Business Day (Johannesburg)

South Africa: Rand Watching

24 October 2008


editorial

Johannesburg — IT'S as much the speed at which the rand exchange rate has been moving up and down as the R11-to-the-dollar plus levels it has been hitting that creates that feeling of hysteria.

But in the midst of what Merrill Lynch has called a currency crisis, it's worth remembering that we have been here before, and more than once. There were the two emerging-market currency crises in the late 1990s, when the rand tanked. Then there was the 2001 crash, in which the rand sank to nearly R14 to the dollar.

A big difference between the 1996 and 1998 crises, and that of 2001, was that in each of the first two, SA wasted more than $20bn trying desperately, and in vain, to prop up its currency.

It took years to undo the damage to SA's balance sheet. By 2001, we'd learned to sit tight and not interfere with the markets. Later, we learned that the rand was a two-way bet, not the one-way bet everyone had imagined: it could, and did, recover its value, to the extent that for a long stretch the concern was that it was becoming too strong.

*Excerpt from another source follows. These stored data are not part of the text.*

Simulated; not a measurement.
{"formula": "PbNi2F6", "space_group": "P-31m", "property": "effective masses", "method": {"name": "r²SCAN+U without spin–orbit coupling or phonons, as the bare bands' conductivity masses, averaged over each edge's carriers at 300 K", "program": "The DFT code and BoltzTraP2 26.3.1"}, "notes": ["A carrier's mass is the harmonic mean over directions.", "The distance to the next band is the least at one k-point, among the states within 0.1 eV of the edge.", "Spin–orbit coupling on its heavy atoms can change the masses markedly.", "The moments are held in their order, which a real crystal may have lost at 300 K. Another order, even of nearly the same energy, can halve or double a heavy mass.", "These masses can depend strongly on the U, and with the same U two codes differed by a quarter in one of our tests. Real carriers in such a crystal may hop as small polarons, which are left out.", "The remaining notes are on the crystal's structure and ground state.", "In our tests on five chlorides and bromides, the gap in r²SCAN with a U was up to 1.5 eV too narrow. We have tested no fluoride, whose gap may be several eV too narrow.", "With spin–orbit coupling a gap in r²SCAN+U is usually too narrow, so it needn't be nearer the real one than the gap without.", "r²SCAN+U can choose the wrong magnetic order, or give one to a crystal that really has none."], "caution": "Some of these results are doubtful; see the notes after them.", "structure": {"cell": {"a": 5.276, "c": 5.284}, "sites": [["Pb", "1a", 0, 0, 0], ["Ni", "2d", "1/3", "2/3", 0.5], ["F", "6k", 0.3665, 0, 0.2907]], "relaxed_in": "r²SCAN+U (U = 2.4 eV on Ni)", "starting_structure": "a calculated one from the Alexandria database"}, "values": {"electron_mass_mₑ": 6.5, "electron_masses_by_direction_mₑ": {"in the ab plane": 7.1, "along c": 5.6}, "electron_density_of_states_mass_mₑ": 13, "effective_density_of_conduction_states_at_300_K_per_cm3": 1.2e+21, "distance_to_the_next_conduction_band_of_its_spin_eV": 0.0, "hole_mass_mₑ": 2.1, "hole_masses_by_direction_mₑ": {"in the ab plane": 2.4, "along c": 1.7}, "hole_density_of_states_mass_mₑ": 3.2, "effective_density_of_valence_states_at_300_K_per_cm3": 1.4e+20, "distance_to_the_next_valence_band_of_its_spin_eV": 0.32}, "ground_state": {"method": "r²SCAN+U", "program": "dft", "energy_above_hull_meV_per_atom": 16, "magnetic_order": "antiferromagnetic", "kind_of_order_is_decided_in_this_method": false}, "notes_on_the_results": {"notes": ["The magnetic cell is twice as large as the crystal's primitive cell. That folds the bands, so the next band can be the same one, brought from another wavevector.", "The remaining notes are on the crystal's structure and ground state.", "The magnetic order is undecided, since the lowest states are too close to rank with confidence.", "The gap depends on the order: in r²SCAN+U and on the same k-points, another state, with a net moment of 4.0 μB per formula unit, has a gap that is 0.18 eV narrower."], "on_the_method": {"known_error": "We have no test on magnets or on bands as narrow as its electrons', whose masses depend strongly on the functional and the U, and whose real carriers often hop as small polarons."}}, "run_times": {"this_property": ["r²SCAN+U single point with band energies, 6 runs (18 atoms, 196 k-points, spin-polarised): from 8 s (bands at 2 k-points) to 2.0 min (bands at 320 k-points) on 16 vCPUs, summing to 3.7 min.", "BoltzTraP2, band interpolation and Boltzmann transport (18 atoms, 14 bands, 221 irreducible k-points): 7 s on 4 vCPUs (AMD EPYC).", "Together these used 60 vCPU-minutes."]}}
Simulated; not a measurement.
{"formula": "YNiAl4Ge2", "space_group": "R-3m", "property": "pair of antisites", "of": {"defect": "Al and Ge on each other's sites", "charge": 0}, "method": {"name": "r²SCAN supercell, relaxed in a fixed cell", "program": "dft", "known_error": "It wasn't checked against measurement; in our tests larger cells changed it by up to 0.52 eV, and may change it by more where the two atoms aren't neighbours or leave their sites."}, "notes": ["Two nearby atoms of unlike elements, from among Al, Ge, Ni and Y, were exchanged in a supercell of 56 atoms that repeats every 10.8 Å, and all atoms were relaxed in the fixed cell.", "An element's sites are numbered in the order in which the structure lists them."], "values": {"energy_to_exchange_two_nearby_atoms_eV": 1.86}, "structure": {"cell": {"a": 4.07, "c": 30.852}, "sites": [["Y", "3a", 0, 0, 0], ["Ni", "3b", 0, 0, 0.5], ["Al", "6c", 0, 0, 0.189], ["Al", "6c", 0, 0, 0.423], ["Ge", "6c", 0, 0, 0.2764]], "relaxed_in": "r²SCAN", "starting_structure": "a calculated one from the Open Quantum Materials Database"}, "ground_state": {"method": "r²SCAN", "program": "dft", "energy_above_hull_meV_per_atom": 0, "magnetic_order": "none"}, "notes_on_the_results": {"notes": ["The cheapest pair that stays exchanged is Al1–Ge (2.70 Å), whose exchange takes 1.86 eV.", "The mean distance to the atoms that were nearest to each site goes from 2.60 to 2.59 Å with Ge on Al1's site (3 Ni and 4 Al, which end at 2.43 to 2.74 Å) and from 2.59 to 2.59 Å with Al on Ge's site (1 Ge and 3 Al).", "A learned potential (PET-OMat) gave DFT its first guesses, and found no other low minimum by pushing the atoms around this pair, leaving aside any in which it goes back. Also relaxed: Al2–Ge (2.56 Å), 0.10 eV higher; Al2–Ni (2.38 Å), 0.59 eV higher; Ge–Ni (4.12 Å), 0.72 eV higher; Ge–Y (5.02 Å) from a pushed guess, 4.36 eV higher. Part of that comparison is only on the relaxation's coarser k-points. Ge–Y (2.93 Å) doesn't count, since on relaxing one of the two atoms goes back to its own site. Further pairs were relaxed only with that potential, which puts Al1–Ni (2.45 Å), Al2–Y (3.63 Å) and Al1–Y (5.03 Å) higher, though it can misrank them, but can't rule out Ni–Y (5.65 Å)."]}, "run_times": {"this_property": ["The learned potential PET-OMat, relaxations of a supercell with an antisite pair, 2 runs (56 atoms): 56 s (9 defect positions) and 2.3 min (1 defect position) on 16 vCPUs (AMD EPYC).", "r²SCAN relaxation in a fixed cell, 8 runs (56 atoms, 3×3×3 k-mesh): from 49 s (4 steps) to 2.5 min (12 steps) on 16 vCPUs (AMD EPYC), summing to 9.8 min.", "r²SCAN single point, 16 runs: from 26 s (8 atoms, 1,260 k-points) to 5.6 min (56 atoms, 3×3×3 k-mesh, spin-polarised) on 16 vCPUs (AMD EPYC), summing to 38 min.", "r²SCAN single point (8 atoms, 189 k-points): 20 s on 4 vCPUs (AMD EPYC).", "Together these used 14 vCPU-hours.", "Its runs, timed or not, include those on the perfect crystal."]}}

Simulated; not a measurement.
{"formula": "Ca2Cu2AsP", "space_group": "P-6m2", "property": "band gap", "method": {"name": "HSE06, without phonons or spin–orbit coupling, but for the values that name the coupling", "program": "dft", "known_error": "In our tests on 80 compounds of Cu or Ag, HSE06 missed the measured gap by 0.35 eV on average, and was usually too narrow."}, "notes": ["HSE06's band edges were sought on its k-mesh, at points where the ground state's bands lie at or near their edges, and where its own levels pointed to a narrower gap. So a place that symmetry doesn't fix is usually taken from those bands, and is only rough.", "The change that spin–orbit coupling makes to the gap is from HSE06 made self-consistent with it.", "Coordinates of k are in the reciprocal axes of the conventional cell."], "caution": "The crystal's structure or ground state is in some doubt; see the notes after the results.", "values": {"band_gap_eV": 0.44, "gap_type": "indirect", "valence_top_at": "Γ", "conduction_bottom_at": "near k = (0.5, 0, 0.31)", "least_direct_gap_eV": 1.3, "least_direct_gap_at": "Γ", "band_gap_with_spin_orbit_eV": 0.41, "least_direct_gap_with_spin_orbit_eV": 1.27}, "structure": {"cell": {"a": 4.086, "c": 7.917}, "sites": [["Ca", "2g", 0, 0, 0.2461], ["Cu", "1c", "1/3", "2/3", 0], ["Cu", "1f", "2/3", "1/3", 0.5], ["As", "1d", "1/3", "2/3", 0.5], ["P", "1e", "2/3", "1/3", 0]], "relaxed_in": "r²SCAN", "starting_structure": "a calculated one from the Open Quantum Materials Database"}, "ground_state": {"method": "r²SCAN", "program": "dft", "energy_above_hull_meV_per_atom": 8, "band_gap_eV": 0.0, "magnetic_order": "none"}, "notes_on_the_results": {"notes": ["The remaining notes are on the crystal's structure and ground state.", "The ground state's bands, in r²SCAN, touch or overlap only slightly, and that functional can close a real gap."]}, "run_times": {"this_property": ["HSE06 single point with band energies (6 atoms, 196 k-points, bands at 4 k-points): 26 s on 16 vCPUs (AMD EPYC).", "r²SCAN+SOC single point with band energies (6 atoms, 320 k-points, with a search for the band edges over many further k-points): 8 s on 16 vCPUs (AMD EPYC).", "HSE06+SOC single point with band energies (6 atoms, 196 k-points, bands at 1 k-point): 2.4 min on 16 vCPUs (AMD EPYC).", "Together these used 47 vCPU-minutes."]}}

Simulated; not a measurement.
{"formula": "SrNiPdSb2", "space_group": "P4/nmm", "property": "Bader charges", "method": {"name": "r²SCAN, with Bader's analysis of the density", "program": "our DFT code", "known_error": "In our tests on over 100 crystals, our DFT code's and VASP's mean charges of an element differed by 0.01 e in the median, and by about 0.3 e at most, in perchlorates, where our DFT code's match a calculation with all the electrons."}, "notes": ["Sites are numbered by element in the order of the structure's list, and are given only where an element's atoms differ by 0.05 e or more.", "A Bader charge is not an oxidation state: in a salt it's usually smaller, and in an alloy it also counts how the atoms share the space.", "Our own script averages the atoms' charges, and gives any maximum of the density on a bond between two like atoms of a non-metal or metalloid to those atoms.", "Electrons between the atoms, as in an electride, count as an atom's unless the density has a maximum there.", "The values leave out spin–orbit coupling."], "values": {"mean_charges_e": {"Sr": 1.42, "Ni": -0.27, "Pd": -0.75, "Sb": -0.2}, "charges_of_unlike_sites_e": {"Sb1": 0.01, "Sb2": -0.42}, "mean_basin_volumes_Å3": {"Sr": 19.2, "Ni": 16.5, "Pd": 22.8, "Sb": 26.3}}, "structure": {"origin_choice": 2, "cell": {"a": 4.549, "c": 10.745}, "sites": [["Sr", "2c", 0.25, 0.25, 0.2358], ["Ni", "2a", 0.75, 0.25, 0], ["Pd", "2c", 0.25, 0.25, 0.6387], ["Sb", "2b", 0.75, 0.25, 0.5], ["Sb", "2c", 0.25, 0.25, 0.8882]], "relaxed_in": "r²SCAN", "starting_structure": "a calculated one from the Open Quantum Materials Database"}, "ground_state": {"method": "r²SCAN", "program": "our DFT code", "energy_above_hull_meV_per_atom": 31, "magnetic_order": "none"}, "run_times": {"this_property": ["Our DFT code, r²SCAN single point with Bader charges (10 atoms, 384 k-points): 33 s on 4 vCPUs (AMD EPYC)."]}}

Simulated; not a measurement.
{"formula": "C10H12N2O4S", "space_group": "P-1", "property": "band gap under pressure", "method": {"name": "r²SCAN+rVV10, from cells of slightly less and more volume with the shape and atoms relaxed, at 0 K", "program": "dft", "known_error": "In our tests of r²SCAN on nine mostly stiff crystals without moments, the gap's dE/d ln V was on average 1.0 eV from the measured one and its dE/dP 7 meV per GPa, though a soft crystal's error per GPa can be many times that."}, "notes": ["Its molecules, chains or layers are only weakly bound to one another, so the modulus, and any slope per GPa, is rough.", "The remaining notes are on the crystal's structure and ground state.", "In a crystal of molecules, the gap in r²SCAN+rVV10 was typically 35 to 45% narrower than by G₀W₀ in our tests."], "values": {"gap_slope_with_pressure_meV_per_GPa": -125, "gap_slope_with_log_volume_eV": 1.59, "least_direct_gap_slope_with_log_volume_eV": 1.18, "hydrostatic_bulk_modulus_GPa": 12.7}, "structure": {"cell": {"a": 7.758, "b": 8.437, "c": 8.907, "alpha": 94.19, "beta": 112.04, "gamma": 91.54}, "sites": [["C", "2i", 0.1103, 0.2162, 0.4535], ["C", "2i", 0.1718, 0.3552, 0.8431], ["C", "2i", 0.2213, 1.0023, 0.9844], ["C", "2i", 0.2402, 0.4752, 0.3476], ["C", "2i", 0.2743, 0.5329, 0.0785], ["C", "2i", 0.2816, 0.5753, 0.2429], ["C", "2i", 0.3401, 0.6694, 0.5634], ["C", "2i", 0.3448, 0.7331, 0.3085], ["C", "2i", 0.3704, 0.858, 0.2068], ["C", "2i", 0.3737, 0.7821, 0.4663], ["H", "2i", 0.028, 0.2983, 0.4946], ["H", "2i", 0.0341, 0.1003, 0.4125], ["H", "2i", 0.0732, 0.2526, 0.796], ["H", "2i", 0.08, 0.0071, 0.8968], ["H", "2i", 0.1231, 0.4528, 0.7671], ["H", "2i", 0.244, 0.2035, 0.5511], ["H", "2i", 0.2706, 0.1187, 0.0505], ["H", "2i", 0.3103, 0.3261, 0.8496], ["H", "2i", 0.3143, 0.9621, 0.9256], ["H", "2i", 0.3485, 0.6379, 0.7949], ["H", "2i", 0.4173, 0.9038, 0.5167], ["H", "2i", 0.4243, 0.8246, 0.7648], ["O", "2i", 0.1756, 0.398, 0.0042], ["O", "2i", 0.209, 0.8892, 0.094], ["O", "2i", 0.3534, 0.6153, 0.0133], ["O", "2i", 0.4825, 0.0682, 0.766], ["N", "2i", 0.2704, 0.5208, 0.502], ["N", "2i", 0.3753, 0.7117, 0.7205], ["S", "2i", 0.1385, 0.2816, 0.276]], "relaxed_in": "r²SCAN+rVV10", "starting_structure": "a measured one from the Crystallography Open Database"}, "ground_state": {"method": "r²SCAN+rVV10", "program": "dft", "energy_above_hull_meV_per_atom": 210, "band_gap_eV": 2.83, "magnetic_order": "none"}, "notes_on_the_results": {"notes": ["With 2% less and more volume (steps of 0.02 in ln V), and the shape and atoms relaxed, the pressure changes by +0.28 and −0.23 GPa, which is a bulk modulus of 12.7 GPa. Each 1% of volume changes a by 0.49%, b by 0.39% and c by 0.09%, and the angles too.", "The r²SCAN+rVV10 gap changes by −32 meV when squeezed and by +31 meV when stretched, so dE/d ln V is 1.59 eV and dE/dP is −124.8 meV per GPa.", "The least direct gap changes by −24 meV when squeezed and by +23 meV when stretched, so its dE/d ln V is 1.18 eV and its dE/dP is −93.0 meV per GPa.", "The remaining notes are on the crystal's structure and ground state.", "Its volume ends 8% smaller than in the measured structure from which it began. The calculation leaves out thermal and zero-point expansion."]}, "run_times": {"this_property": ["r²SCAN+rVV10 relaxation in a fixed cell, 11 runs (58 atoms, 80 k-points): from 30 s (1 step) to 3.4 min (10 steps) on 16 vCPUs (Intel Xeon), summing to 20 min.", "r²SCAN+rVV10 single point with band energies, 3 runs (58 atoms, 3×3×3 k-mesh): from 17 s (bands at 63 k-points) to 21 s (bands at 57 k-points) on 16 vCPUs (Intel Xeon), summing to 57 s.", "Together these used 5.5 vCPU-hours."]}}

Then, we needed a commission of inquiry to tell us there was no conspiracy behind the rand's crash, that markets are what they are. This time, we won't need a commission. But we probably do need daily reminders that all this will pass, that we must stay calm and ride it out.

But it is not easy. The rand has lost more than 30% against the dollar over the past three months -- which is what prompted Merrill's to put SA, unfortunately, in the same category as Iceland, whose beleaguered currency has plummeted 93% over the same period. The rand is top of Bloomberg's list of the worst performers among major currencies, though yesterday we were at least in pleasant company, with the Brazilian real close behind.

Emerging market currencies generally have been savaged as global investors have liquidated all kinds of positions in risky assets to cover their dollar losses.

The "flight to safety" has featured too, as have concerns about global recession.

The rand is both an emerging market currency and a commodity currency, so that puts it in the front line, while uncertainty concerning the political transition adds to the mix.

And then there's the current account deficit. We may have a strong and well-capitalised banking system, sound macroeconomic policies and a robust economy, but we are one of the few emerging markets with a current account deficit. That's long made us vulnerable. And that vulnerability is now hitting hard.

It surely hasn't helped this week that the treasury put out gloomy forecasts for the current account in the medium- term budget and the International Monetary Fund (IMF) then released even gloomier ones, predicting in its latest SA country report that the current account deficit would jump to 9% of gross domestic product this year and 9,6% next year. This is bad news for a country that has already seen foreign capital outflows this year.

But the IMF's report was done in August. What's changed now is precisely that the rand is so weak.

That will help to make SA's exports more competitive, while a much lower oil price should help to reduce the cost of a major import, all of which should make for a narrowing of the current account deficit and will, eventually, get the rand back on an even keel.